▶ TASK INSTRUCTIONS
Whenever a line in the data below includes the string "VASP", copy it out.

*** Opening RECORDED DATA ***

Relaxed structures: Ge2O3

In Ge2O3, every O atom was replaced by S or Se. Each began in the structure of Ge2O3, and the atoms and the lattice relaxed within its symmetry.

Ge2O3 (R-3), relaxed in rev-vdW-DF2 (VASP):
{"group": "R-3", "cell": {"a": 4.909, "c": 19.659}, "sites": [["Ge", "6c", 0, 0, 0.1044], ["Ge", "6c", 0, 0, 0.3332], ["O", "18f", 0.0005, 0.6476, 0.0535]]}

Ge2S3 (R-3), relaxed in rev-vdW-DF2 (VASP):
{"group": "R-3", "cell": {"a": 6.2, "c": 18.579}, "sites": [["Ge", "6c", 0, 0, 0.1321], ["Ge", "6c", 0, 0, 0.331], ["S", "18f", 0.0032, 0.6328, 0.077]]}

Ge2Se3 (R-3), relaxed in rev-vdW-DF2 (VASP):
{"group": "R-3", "cell": {"a": 6.68, "c": 18.333}, "sites": [["Ge", "6c", 0, 0, 0.1559], ["Ge", "6c", 0, 0, 0.3448], ["Se", "18f", 0.0008, 0.6867, 0.7499]]}
N 6.889 5.483 8.906
N 9.598 1.259 8.951
Be 4.558 3.025 9.087
N 6.836 0.572 9.284
N 4.142 4.712 9.346
Si 1.858 2.198 9.534
Si 8.259 6.38 9.512
N 10.632 3.879 9.651
N 7.827 8.084 9.663
Si 8.248 1.449 10.006
Be 5.477 5.599 10.015
N 4.956 4.259 14.294
N 7.766 0.053 14.378
Be 2.695 1.77 14.365
N 2.289 3.532 14.618
N 8.655 7.777 14.627
Si 9.136 0.978 15.002
Si 6.34 5.126 14.952
N 8.79 2.696 15.094
N 5.928 6.822 15.082
Si 6.353 0.193 15.404
Be 3.568 4.342 15.386
N 5.8 1.868 15.545
N 3.182 6.05 15.594
Si 7.328 7.641 15.781
Si 10.174 3.462 15.867
N 3.221 0.9 16.003
Be 4.537 7.152 15.987
N 0.603 0.292 16.419
Si 4.347 2.063 16.419
N 6.877 4.48 16.404
N 9.749 5.03 16.543
Si 10.844 6.324 16.502
Be 1.856 1.188 16.843
N 3.418 3.373 16.919
Si 8.111 5.423 16.881
N 10.345 7.82 16.879
N 2.032 2.784 17.133
N 7.8 6.982 17.259

A (113) slab (12 Be, 48 N and 30 Si atoms), relaxed in r2SCAN with the first 32 atoms held:
90
Lattice="5.78 0 0 2.89 11.8922 0 0 0 25.5885" pbc="T T F"
Si 4.335 10.782 10.816
Si 7.225 10.782 10.816
N 5.78 3.227 11.076
N 2.89 3.09 11.205
Si 2.89 1.357 11.333
N 1.476 5.558 11.585
N 4.304 5.558 11.585
Si 1.445 3.824 11.849
Si 4.335 3.824 11.849
N 5.78 8.018 12.048
N 2.89 7.972 12.091
Be 2.89 6.25 12.322
Be 5.78 6.25 12.322
N 4.241 10.395 12.514
N 7.319 10.395 12.514
Si 4.335 8.675 12.794
Si 7.225 8.675 12.794
N 2.89 1.12 13.054
N 5.78 0.983 13.183
Si 2.89 11.142 13.311
N 1.414 3.451 13.563
N 4.366 3.451 13.563
Si 1.445 1.717 13.828
Si 4.335 1.717 13.828
N 2.89 5.911 14.026
N 5.78 5.865 14.069
Be 2.89 4.143 14.3
Be 5.78 4.143 14.3
N 4.429 8.288 14.492
N 7.131 8.288 14.492
Si 4.335 6.568 14.772
Si 7.225 6.568 14.772
N 5.781 7.432 7.127
N 2.891 7.201 7.194
Si 2.89 5.505 7.435
Si 4.362 8.026 7.835
Si 7.2 8.026 7.836
N 4.324 9.725 7.811
N 7.239 9.725 7.812
N 2.89 1.047 7.961
Si 2.89 2.858 8.048
Be 2.891 10.515 8.068
N 5.78 0.309 8.167
Be 5.781 10.106 8.386
N 1.333 2.807 8.683
N 4.447 2.807 8.683
Si 1.369 1.03 8.804
Si 4.412 1.029 8.804
N 2.89 5.313 9.154
N 5.78 5.275 9.204
Si 5.78 3.568 9.363
N 4.339 7.661 9.614
N 7.222 7.661 9.615
Si 4.336 5.985 9.899
Si 7.225 5.985 9.899
N 2.89 10.1 10.123
N 5.78 10.066 10.146
Be 5.78 8.34 10.326
Be 2.89 8.366 10.311
N 1.559 0.598 10.513
N 4.221 0.598 10.513
N 2.914 10.863 15.05
N 5.806 10.746 15.211
Si 5.785 9.012 15.264
N 1.491 1.323 15.539
N 4.328 1.317 15.557
Si 4.353 11.491 15.807
Si 7.263 11.477 15.81
N 2.811 3.742 15.947
N 5.651 3.82 16.198
Be 2.934 2.011 16.29
Be 5.727 2.069 16.424
N 4.266 6.237 16.449
N 7.279 6.216 16.469
Si 1.378 4.501 16.723
Si 4.127 4.526 16.783
N 5.809 8.697 16.956
Si 2.896 6.658 17.407
N 4.339 11.088 17.579
N 7.337 11.104 17.574
N 2.907 8.426 17.892
Be 2.974 0.027 18.006
Be 0.083 0.121 18.039
N 3.021 1.604 18.018
Si 4.555 9.347 17.986
Si 7.082 9.355 17.968
N 5.997 1.725 18.102
N 3.118 5.001 18.255
Si 1.679 2.453 18.417
N 1.812 4.214 18.391

A (112) slab (10 Be, 40 N and 25 Si atoms), relaxed in r2SCAN with the first 30 atoms held:
75
Lattice="5.78 0 0 0 9.9831 0 0 0 25.5125" pbc="T T F"
N 1.351 0.726 11.573
N 4.429 0.726 11.573
N 2.89 3.399 11.583
N 1.414 5.785 11.62
N 4.366 5.785 11.62
N 0 8.251 11.638
N 2.89 8.287 11.587
N 0 3.29 11.736
Si 0 1.617 12.205
Si 1.445 4.137 12.223
Si 4.335 4.137 12.223
Be 0 6.608 12.205
Be 2.89 6.608 12.205
Si 1.445 9.079 12.188
Si 4.335 9.079 12.188
N 0 1.725 13.94
N 0 6.614 13.943
N 1.539 9.036 13.929
N 4.241 9.036 13.929
N 1.476 4.111 13.977
N 4.304 4.111 13.977
N 2.89 6.577 13.994
N 2.89 1.617 14.093
Si 1.445 7.406 14.544
Si 4.335 7.406 14.544
Si 1.445 2.464 14.579
Si 4.335 2.464 14.579
Be 0 4.935 14.562
Be 2.89 4.935 14.562
Si 2.89 9.927 14.562
Be 0.043 9.87 6.627
N 2.999 1.665 6.74
N 1.543 9.126 6.724
N 4.352 9.12 6.685
Be 2.971 9.95 6.705
N 0.07 1.517 6.847
N 4.709 3.989 6.782
N 0.028 6.711 6.985
Si 4.456 2.399 7.342
Si 1.541 1.928 7.47
Si 5.513 5.117 7.546
Si 4.512 7.762 7.541
Si 1.318 7.748 7.551
N 1.554 2.352 9.155
N 4.273 2.37 9.158
N 5.77 5.126 9.242
N 1.508 7.453 9.246
N 4.274 7.454 9.233
N 2.879 4.949 9.335
N 0.009 9.9 9.319
N 2.895 9.906 9.396
Si 1.449 0.703 9.831
Si 4.344 0.738 9.787
Si 2.926 3.225 9.794
Be 2.893 8.332 9.848
Si 1.451 5.814 9.858
Si 4.308 5.819 9.874
Be 0.007 8.348 9.888
N 1.436 7.47 16.221
N 5.752 4.916 16.328
N 4.428 7.413 16.265
N 2.887 9.975 16.272
N 1.399 2.46 16.384
N 4.347 2.472 16.384
Be 5.762 3.334 16.645
Be 2.855 3.346 16.732
N 2.807 4.994 16.663
Si 1.29 5.913 16.985
Si 1.624 0.819 17.148
Si 4.146 0.82 17.149
Si 4.331 5.829 17.085
Si 0.042 8.083 17.064
N 5.778 9.929 17.188
N 0.298 6.753 18.242
N 4.849 6.057 18.685

A (103) slab (20 Be, 80 N and 50 Si atoms), relaxed in r2SCAN:
150
Lattice="8.1742 0 0 0 14.7171 0 0 0 25.0224" pbc="T T F"
N 2.03 4.866 7.038
N 5.797 5.066 6.966
N 1.274 2.06 7.135
N 3.001 9.35 7.14
Be 2.176 0.821 7.173
N 4.392 2.579 7.18
N 7.091 9.32 7.162
Si 2.505 3.341 7.472
Si 5.778 3.521 7.478
Si 3.802 10.688 7.635
Si 7.904 10.662 7.641
N 3.109 12.187 7.712
N 7.212 12.152 7.703
Si 2.046 6.088 8.086
Si 6.058 6.197 8.084
Be 7.98 13.447 8.149
N 7.296 0.231 8.25
Be 3.921 13.442 8.177
N 3.108 0.232 8.308
N 1.076 7.48 8.31
Si 0.029 1.689 8.374
N 5.117 7.568 8.357
Si 2.035 9.005 8.433
Si 6.112 9.042 8.461
N 6.998 2.984 8.621
Si 4.043 1.714 8.68
N 1.007 10.392 8.803
N 5.079 10.428 8.799
Be 2.001 11.86 8.987
Be 6.096 11.87 8.956
N 3.003 3.016 9.096
N 5.097 13.322 9.347
N 7.09 5.998 9.436
N 0.997 13.279 9.371
N 3.028 5.996 9.488
Si 6.211 14.671 9.572
Si 4.059 7.376 9.741
Si 8.166 7.356 9.695
Si 1.966 14.68 9.709
N 5.25 1.391 9.834
N 1.022 1.42 9.851
N 3.031 8.749 9.949
N 7.144 8.739 9.947
Si 6.182 2.806 10.21
Be 4.051 10.148 10.22
Be 8.165 10.135 10.232
Si 1.946 2.783 10.371
N 7.18 11.531 10.516
N 5.194 4.193 10.601
N 3.091 11.551 10.551
N 1.034 4.226 10.664
Si 8.17 12.938 10.792
Si 4.083 12.975 10.769
Si 2.032 5.646 10.883
Si 6.123 5.651 10.868
N 0.984 7.028 11.107
N 5.083 7.029 11.125
N 2.982 14.319 11.071
N 7.095 14.286 11.052
Be 2.021 8.461 11.347
Be 6.137 8.462 11.347
N 5.065 9.868 11.607
N 7.098 2.622 11.67
N 1.002 9.887 11.655
N 2.954 2.6 11.759
Si 6.112 11.261 11.845
Si 2.052 11.272 11.919
Si 4.079 3.915 11.969
Si 8.149 3.967 12.021
N 1.093 12.711 12.139
N 5.169 12.713 12.1
N 3.091 5.344 12.23
N 7.152 5.381 12.247
Be 4.078 6.738 12.515
Be 8.165 6.768 12.507
Si 2.045 14.113 12.54
Si 6.132 14.11 12.483
N 3.065 8.124 12.775
N 7.178 8.161 12.792
N 1.082 0.793 12.922
N 5.18 0.795 12.883
Si 4.062 9.539 13.001
Si 6.139 2.233 13.103
Si 8.166 9.59 13.053
Si 2.025 2.245 13.177
N 7.041 10.905 13.264
N 0.978 3.638 13.416
N 5.089 3.619 13.368
N 3.011 10.883 13.352
Be 2.05 5.043 13.676
Be 6.108 5.044 13.676
N 0.996 6.476 13.897
N 5.071 6.478 13.915
N 3.008 13.936 13.971
N 7.069 13.903 13.951
Si 6.119 7.86 14.14
Si 4.083 0.568 14.231
Si 2.036 7.854 14.154
Si 8.17 0.53 14.253
N 1.107 9.313 14.422
N 5.121 9.28 14.358
N 3.093 1.974 14.506
N 7.178 1.954 14.472
Si 6.033 10.722 14.652
Be 4.078 3.371 14.791
Be 8.139 3.357 14.802
Si 2.095 10.699 14.812
N 3.057 4.766 15.076
N 7.118 4.756 15.074
N 1.163 12.115 15.189
N 5.109 12.085 15.171
Si 4.079 6.15 15.327
Si 8.147 6.129 15.281
Si 6.054 13.543 15.313
N 7.115 7.51 15.535
Si 2.124 13.551 15.45
N 3.003 7.508 15.586
N 1.01 0.183 15.676
N 5.084 0.227 15.652
N 7.09 10.49 15.926
Be 6.088 1.646 16.035
Be 2.009 1.636 16.067
N 0.992 3.077 16.223
N 5.094 3.114 16.22
Si 8.131 11.792 16.342
N 2.911 10.522 16.401
Si 2.024 4.464 16.561
Si 6.122 4.5 16.589
Si 4.116 11.817 16.648
N 1.03 5.937 16.665
N 5.163 6.026 16.712
N 7.195 13.274 16.715
Be 8.008 0.064 16.846
N 3.209 13.274 16.773
Be 3.893 0.058 16.873
Si 1.971 7.309 16.938
Si 6.133 7.418 16.937
N 7.196 1.319 17.311
N 3.125 1.353 17.32
Si 3.816 2.843 17.381
Si 7.889 2.818 17.387
Si 1.691 9.985 17.544
Si 6.593 10.165 17.55
N 0.305 10.926 17.842
Be 6.263 12.684 17.85
N 3.004 4.186 17.861
N 7.088 4.155 17.883
N 5.361 11.445 17.887
N 6.117 8.639 17.984
N 1.71 8.44 18.056

A (102) slab (16 Be, 64 N and 40 Si atoms), relaxed in r2SCAN:
120
Lattice="8.1742 0 0 0 11.5357 0 0 0 25.4556" pbc="T T F"
N 1.594 2.855 6.365
N 1.125 8.632 6.916
N 1.073 11.467 6.916
N 1.055 5.754 6.984
Si 1.765 1.421 7.121
Si 1.875 7.231 7.149
Si 1.77 4.237 7.174
Be 1.819 10.033 7.161
N 3.445 7.16 7.875
Be 7.887 8.577 7.921
Si 8.106 11.461 8.271
N 2.979 1.35 8.401
N 7.306 1.356 8.399
N 2.964 4.414 8.416
N 7.137 4.392 8.388
Si 7.977 5.81 8.374
N 7.154 7.238 8.398
N 3.108 9.994 8.399
N 7.224 10.008 8.371
Be 4.027 8.592 8.514
Si 4.017 5.731 8.567
Si 3.876 11.49 8.725
N 5.261 11.51 9.61
Si 6.271 1.462 9.676
Si 6.203 4.277 9.745
Be 6.191 7.197 9.719
Si 6.208 9.993 9.712
N 1.127 11.445 9.742
N 5.11 5.717 9.825
N 5.066 8.627 9.789
Si 1.976 1.391 9.901
N 5.201 2.842 9.888
Si 2.023 4.332 9.944
N 1.03 5.743 9.853
N 1.079 8.569 9.934
Si 1.993 9.99 9.909
N 1.103 2.874 9.959
Be 1.837 7.143 10.174
N 7.084 9.935 11.237
N 3.012 1.494 11.279
N 7.103 1.504 11.257
Si 4.134 2.847 11.264
Si 8.157 2.875 11.313
N 3.124 4.296 11.283
N 7.168 4.306 11.274
Be 4.1 5.709 11.318
Be 8.158 5.719 11.293
N 3.1 7.132 11.326
N 7.185 7.139 11.313
Si -0.001 8.577 11.277
Si 4.106 8.584 11.279
N 3.036 9.955 11.314
N 5.197 8.587 12.622
Si 6.138 1.399 12.672
N 1.015 2.823 12.746
N 5.101 2.812 12.727
Be 6.147 4.272 12.69
N 1.014 5.73 12.729
N 5.102 5.719 12.71
Si 6.151 7.126 12.701
N 1.09 8.597 12.684
Si 6.146 10.045 12.685
Si 2.064 1.416 12.754
Be 2.06 4.27 12.765
Si 2.051 7.143 12.784
Si 2.059 10.033 12.771
N 1.11 11.491 12.834
N 5.177 11.481 12.771
N 3.098 1.403 14.142
N 7.187 1.41 14.13
Be 0.012 2.833 14.137
Si 4.07 5.667 14.142
N 7.123 10.122 14.141
Be 4.071 2.823 14.162
N 3.081 4.236 14.182
N 7.211 4.246 14.173
Si 0.047 5.695 14.192
N 3.016 7.038 14.199
N 7.099 7.048 14.176
N 2.997 10.143 14.218
Si 0.019 11.494 14.176
Si 4.086 11.5 14.178
Be 5.924 1.399 15.282
Si 6.11 4.21 15.512
N 5.19 5.668 15.496
Si 6.08 10.088 15.547
N 5.166 11.509 15.522
N 1.023 2.825 15.63
N 5.117 2.799 15.602
N 1.113 5.699 15.568
Si 6.063 7.151 15.554
Be 2.104 1.345 15.736
Si 2.116 4.264 15.711
N 5.214 8.632 15.714
Si 2.12 10.084 15.744
N 0.979 11.451 15.666
Si 2.184 7.08 15.78
N 1.174 8.568 15.846
Si 7.963 8.588 16.73
Si 8.104 2.811 16.889
Be 8.114 11.486 16.942
N 7.051 4.128 17.039
N 3.067 1.304 17.058
Si 3.89 2.732 17.081
N 3.05 4.15 17.067
N 3.218 7.186 17.057
N 7.067 7.192 17.055
N 3.137 10.07 17.085
N 7.196 10.083 17.057
Si 4.018 8.617 17.184
Be 3.8 11.501 17.535
N 7.532 1.381 17.581
Si 5.962 1.311 18.307
Si 5.857 4.305 18.282
Si 5.852 7.121 18.335
Be 5.906 10.044 18.295
N 5.142 2.788 18.472
N 5.16 8.61 18.54
N 5.212 11.445 18.539
N 5.681 5.687 19.09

*** Closing RECORDED DATA ***

▶ THE ANSWER
Ge2O3 (R-3), relaxed in rev-vdW-DF2 (VASP):
Ge2S3 (R-3), relaxed in rev-vdW-DF2 (VASP):
Ge2Se3 (R-3), relaxed in rev-vdW-DF2 (VASP):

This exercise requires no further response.